Do the carmakers have a plan when it comes to the Location Clause, which gets scrapped at the end of next month? Dealers across franchises still do not know what the standards will be regarding the opening of secondary sales points.

These outlets could simply be handover points or displays in supermarket foyers (Lookers trialled this concept with three Morrisons superstore outlets, but abandoned it last year), and dealers are looking at various ideas, such as mobile showrooms and, in some cases, replacing expensive showrooms with delivery points.

That’s partly the problem for carmakers – there are countless permutations for dealers and it’s unlikely that many of them will have a written standard until the dealer contacts the carmaker with their suggestions.

Delivery points are the most obvious extension post Location Clause. They could work well in high cost city areas such as London, where many dealers are losing money, or in rural areas that do not justify a full-scale showroom.

Dealers could downgrade existing dealerships, or fill open points with handover facilities rather than showrooms. That’s making carmakers nervous.

One development the end of Location Clause will not prompt is dealers opening showrooms adjacent to existing franchises in order to force them out of business, and that’s for two reasons.

An unwritten ‘gentleman’s agreement’ seems to be stopping groups from these types of aggressive moves against their peers, while few are willing to make any move without the carmaker’s approval.

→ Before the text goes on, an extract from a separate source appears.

0.6301, 0.6775, 0.7732], ["Zn", 0.3269, 0.5507, 0.8204], ["O", 0.1631, 0.5331, 0.8017], ["O", 0.2608, 0.4958, 0.8607], ["O", 0.0405, 0.85, 0.8415], ["O", 0.4808, 0.4903, 0.9635], ["Zn", 0.622, 0.2308, 0.7463], ["Zn", 0.5643, 0.4728, 0.8269], ["Hf", 0.9254, 0.5114, 0.8755], ["Hf", 0.9937, 0.6616, 0.6692], ["Hf", 0.057, 0.3782, 0.9352], ["Hf", 0.3501, 0.3439, 0.6676], ["Zn", 0.8399, 0.8185, 0.9418], ["O", 0.7158, 0.0663, 0.9087], ["O", 0.6662, 0.838, 0.6405], ["O", 0.6183, 0.1637, 0.8618], ["Hf", 0.9168, 0.9024, 0.7224], ["O", 0.0356, 0.5154, 0.9602], ["O", 0.3212, 0.1731, 0.6412], ["O", 0.1393, 0.2947, 0.9618], ["Hf", 0.6691, 0.9904, 0.6672], ["O", 0.7684, 0.7815, 0.9029], ["O", 0.5129, 0.4873, 0.7486], ["O", 0.3428, 0.673, 0.6448], ["O", 0.8418, 0.6633, 0.9603], ["Hf", 0.1802, 0.0072, 0.6679], ["Zn", 0.1005, 0.4005, 0.7669], ["Zn", 0.5266, 0.1812, 0.6731], ["O", 0.3227, 0.1813, 0.961], ["O", 0.1011, 0.2465, 0.9068], ["Zn", 0.2155, 0.0035, 0.8249], ["O", 0.8333, 0.1556, 0.6413], ["Zn", 0.3465, 0.839, 0.6698], ["O", 0.313, 0.4793, 0.6902], ["O", 0.7398, 0.4885, 0.8672], ["O", 0.5159, 0.9928, 0.6424], ["O", 0.8458, 0.671, 0.64], ["Zn", 0.4917, 0.6658, 0.6721], ["O", 0.5806, 0.8323, 0.7712], ["O", 0.8469, 0.2208, 0.9595], ["O", 0.0883, 0.9656, 0.9077], ["O", 0.4281, 0.171, 0.7558], ["O", 0.0951, 0.9632, 0.7439], ["O", 0.6497, 0.7973, 0.9581], ["Zn", 0.9026, 0.5295, 0.7665], ["Zn", 0.0032, 0.1638, 0.6617], ["Zn", 0.471, 0.8853, 0.8048], ["O", 0.1658, 0.6736, 0.6881], ["Zn", 0.1573, 0.3186, 0.7131], ["O", 0.013, 0.7167, 0.7844], ["Hf", 0.7752, 0.0279, 0.7783], ["O", 0.6942, 0.169, 0.688], ["O", 0.3321, 0.2321, 0.908], ["Zn", 0.1798, 0.6734, 0.7297], ["Zn", 0.5169, 0.8903, 0.735], ["O", 0.0067, 0.8422, 0.6891], ["O", 0.2816, 0.8241, 0.8996], ["Zn", 0.835, 0.324, 0.6629], ["O", 0.6376, 0.3184, 0.9622], ["Hf", 0.3188, 0.6947, 0.8737], ["Hf", 0.1445, 0.1235, 0.9335], ["Zn", 0.0077, 0.6705, 0.9442], ["Zn", 0.6696, 0.503, 0.6573], ["O", 0.1733, 0.3375, 0.6423], ["Hf", 0.4734, 0.6451, 0.9381], ["O", 0.9946, 0.4982, 0.6441], ["O", 0.9815, 0.6707, 0.9027], ["Zn", 0.9921, 0.3752, 0.8152], ["O", 0.6958, 0.6377, 0.8081], ["O", 0.4103, 0.7544, 0.8362], ["O", 0.8982, 0.0572, 0.7418], ["O", 0.73, 0.4254, 0.7437], ["O", 0.6668, 0.3295, 0.643], ["O", 0.8317, 0.9704, 0.6884], ["Hf", 0.6912, 0.2472, 0.8225], ["O", 0.5723, 0.2486, 0.911], ["Zn", 0.684, 0.8896, 0.9013], ["Zn", 0.8161, 0.8175, 0.6604], ["Zn", 0.0512, 0.0969, 0.7785], ["O", 0.2013, 0.3057, 0.7525], ["O", 0.356, 0.6971, 0.9615]]}, "definitions": "The barrier for holes is the channel's valence edge less the insulator's, and that for electrons is the insulator's conduction edge less the channel's. By our own rule, the glass's valence edge passes over one filled level for every 20 anions, which in oxides usually puts it 0.2 to 0.7 eV under the highest, and with nitrogen can put it further. Its conduction edge passes over up to as many empty levels that are spread over fewer than ten atoms.", "run_times": ["r²SCAN and HSE06 on the channel's crystal (4 atoms): 11 s on 16 vCPUs (Intel Xeon).", "melt, quench and vibrations of the glass with PET-MAD, 6 runs (120 atoms): 1,424 to 3,411 s each on 4 vCPUs (AMD EPYC, Intel Xeon).", "r²SCAN relaxation of the glass in the DFT code, 6 runs (120 atoms): 256 to 557 s each on 16 vCPUs (AMD EPYC, Intel Xeon).", "levels of the glass in the DFT code, once with HSE06 and twice with dielectric-dependent PBE0, 6 runs (120 atoms): 662 to 1,218 s each on 16 vCPUs (AMD EPYC, Intel Xeon).", "melt and quench of the insulator on the channel with PET-MAD, 10 runs (297 atoms): 763 to 1,888 s each on 16 vCPUs (AMD EPYC, Intel Xeon).", "r²SCAN relaxation of the stack in the DFT code, 10 runs (387 atoms): 514 to 1,544 s each on 16 vCPUs (AMD EPYC, Intel Xeon)."]}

One carmaker exempt from the rule changes is Suzuki. It opted for exclusive distribution, rather than selective, under the revised Block Exemption, which means it retains a restricted territory set up. Also exempt are carmakers with less than 5% market share, including Porsche, ChryslerJeep and Proton.

But brand groups, like Ford’s PAG marques or VW Group’s Volkswagen, Audi, Skoda, Seat and Bentley, are clumped together and are affected.